Let’s acknowledge the obvious first. Every match matters. Teams that win titles win a lot of matches and each win is a part of the tapestry of a title. It is hard to single out any one match as being more consequential than any other.
So, guess what I am going to do now.
I bring you The Most Consequential Matches in NCAA History.
That is a bit grandiose. What these really are are matches between wrestlers from the first and second place team finishers (and one third) that had they gone the other way would have resulted in the second-place team placing first and the first-place team placing second. They could have flipped the script.
2018 Bo Nickal Penn State) PF Myles Martin (Ohio State) 184 Final
HE’S GOT THE CHIN, HE’S GOT THE CHIN.
Speaking of flipped. Let’s start with the most recent example.
It was 2018. The wife and I were attending our first NCAA tournament. We knew nothing. But when Bo Nickal was taken to his back by Myles Martin in the 184 final with Ohio State trailing Penn State by a mere 6 points (and Kyle Snyder favored in the 285 final), we knew enough to know that was a bad place to be. But then a wrinkle in the space/time continuum occurred and Nickal had Martin on his back instead. Penn State fans went from “OH NO”, to “OH YES” in the blink of an eye. Regular service was restored, Penn State won the title, and an iconic wrestling image was created….To the great annoyance of all non-Penn State wrestling fans.

» **QUESTIONS ON THE MATERIAL**:
a – In the article on consequential NCAA wrestling matches, by how many points did Ohio State trail Penn State when Bo Nickal was taken to his back in the 2018 184 final?
b – List every wrestler named in the article on consequential NCAA wrestling matches.

» **EXERCISE DATA**:
Computed values

A (11$\bar{2}$0)-oriented surface of In$_2$CS in R3m (7.7 Å film) was studied in LDA (remark: doubtful: it includes the strain energy of another functional's geometry), where its surface formation energy equals 0.98 J/m^2.
A (11$\bar{2}$0)-oriented surface of ordered W$_{0.5}$Mo$_{0.5}$N in P3m1 (5.6 Å film) was studied in r2SCAN (remark: doubtful: it includes the strain energy of another functional's geometry), where its surface formation energy equals 2.50 J/m^2.
A (001)-oriented surface of B1 lead telluride (9.7 Å film) was studied in LAK (remark: doubtful: it includes the strain energy of another functional's geometry), where its surface formation energy equals 0.20 J/m^2.
A (11$\bar{2}$0)-oriented surface of Co$_2$AsI in P$\bar{6}$m2 (7.2 Å film) was studied in r2SCAN (remark: doubtful: it includes the strain energy of another functional's geometry), where its surface formation energy equals 0.48 J/m^2.
The (110) surface of HfW in Pm-3m (9.3 Å film) was studied in PBEsol, where its surface formation energy equals 2.30 J/m^2.
A (001)-oriented surface of CoPtSi$_2$ in P2$_1$ (4.7 Å film) was studied in PBE, where its surface formation energy equals 0.85 J/m^2.
The (100) surface of Ca3Au in Pnma (7.8 Å film) was studied in PET-OMat-S (machine-learned potential), where its surface formation energy equals 0.45 J/m^2.
Within PBE, a (001)-oriented surface of RuNiSi$_2$ in P2$_1$ (4.6 Å film) (remark: doubtful: it includes the strain energy of another functional's geometry) is found to have a surface formation energy of 1.76 J/m^2.
A (11$\bar{2}$0)-oriented surface of AgAuCd$_2$Sb$_2$ in R3m (7.1 Å film) was studied in MACE-MPA-0 (machine-learned potential), where its surface formation energy equals 0.46 J/m^2.
Within SCC-DFTB (tight binding), a (100)-oriented surface of Ag (silver) in C2/m (10.3 Å film) is found to have a surface formation energy of 1.24 J/m^2. As measured, Ag (Fm-3m) has a mean surface energy of 1.14 J/m² (crystal-vapour).
Within MACE-MPA-0 (machine-learned potential), the (001) surface of IrPtSi2 in P21/m (18.3 Å film) is found to have a surface formation energy of 1.65 J/m^2.
A (001)-oriented surface of SrRuO$_3$ (SRO) in Pnma (11.2 Å film) was studied in r2SCAN (remark: doubtful: it includes the strain energy of another functional's geometry), where its surface formation energy equals 1.34 J/m^2.
A (100)-oriented surface of ordered Sn$_{0.5}$Si$_{0.5}$O$_2$ in P$\bar{4}$2$_1$m (8.9 Å film) was studied in PET-OMat-S (machine-learned potential), where its surface formation energy equals 0.75 J/m^2.
A (101)-oriented surface of TiSb$_2$ (titanium diantimonide) in I4/mcm (10.8 Å film) was studied in PBEsol, where its surface formation energy equals 1.09 J/m^2.
Within optB88-vdW, a (001)-oriented surface of ReTe$_2$ (rhenium ditelluride) in Pa$\bar{3}$ (13.1 Å film) (remark: doubtful: it includes the strain energy of another functional's geometry) is found to have a surface formation energy of 0.83 J/m^2.
Within PET-OMat-S (machine-learned potential), the (111) surface of L12 MnZn3 in Pm-3m (8.8 Å film) (remark: not the ground state) is found to have a surface formation energy of 1.08 J/m^2.
Within PBEsol, the (010) surface of Cu2GeSe3 in Cc (17.6 Å film) is found to have a surface formation energy of 0.43 J/m^2.
Within r2SCAN, a (10$\bar{1}$0)-oriented surface of WMo$_2$ in P$\bar{3}$m1 (3.8 Å film) (remark: doubtful: it includes the strain energy of another functional's geometry) is found to have a surface formation energy of 3.22 J/m^2.
Within PET-OMAD-S (machine-learned potential), the (100) surface of TaNbN2 in Imm2 (5.8 Å film) is found to have a surface formation energy of 3.29 J/m^2.
Within MEAM (force field), the (110) surface of FeCoNi2 in P4mm (6.9 Å film) is found to have a surface formation energy of 2.06 J/m^2.
The (100) surface of FeNi6 in C2/m (8.2 Å film) was studied in PBEsol (remark: doubtful: it includes the strain energy of another functional's geometry), where its surface formation energy equals 2.59 J/m^2.
Within PET-OMat-S (machine-learned potential), a (10$\bar{1}$0)-oriented surface of CdSn$_2$Te$_3$ in P$\bar{3}$m1 (7.8 Å film) is found to have a surface formation energy of 0.22 J/m^2.
A (11$\bar{2}$0)-oriented surface of YCoO$_3$ (yttrium cobaltite) in R$\bar{3}$c (5.3 Å film) was studied in PET-OMAD-S (machine-learned potential), where its surface formation energy equals 1.22 J/m^2.
The (100) surface of PtNiSi2 in Pmn21 (7.0 Å film) was studied in PBEsol (remark: doubtful: it includes the strain energy of another functional's geometry), where its surface formation energy equals 1.98 J/m^2.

» **TASK-BY-TASK OUTPUTS**:
a – 6 points

b – Bo Nickal, Myles Martin, Kyle Snyder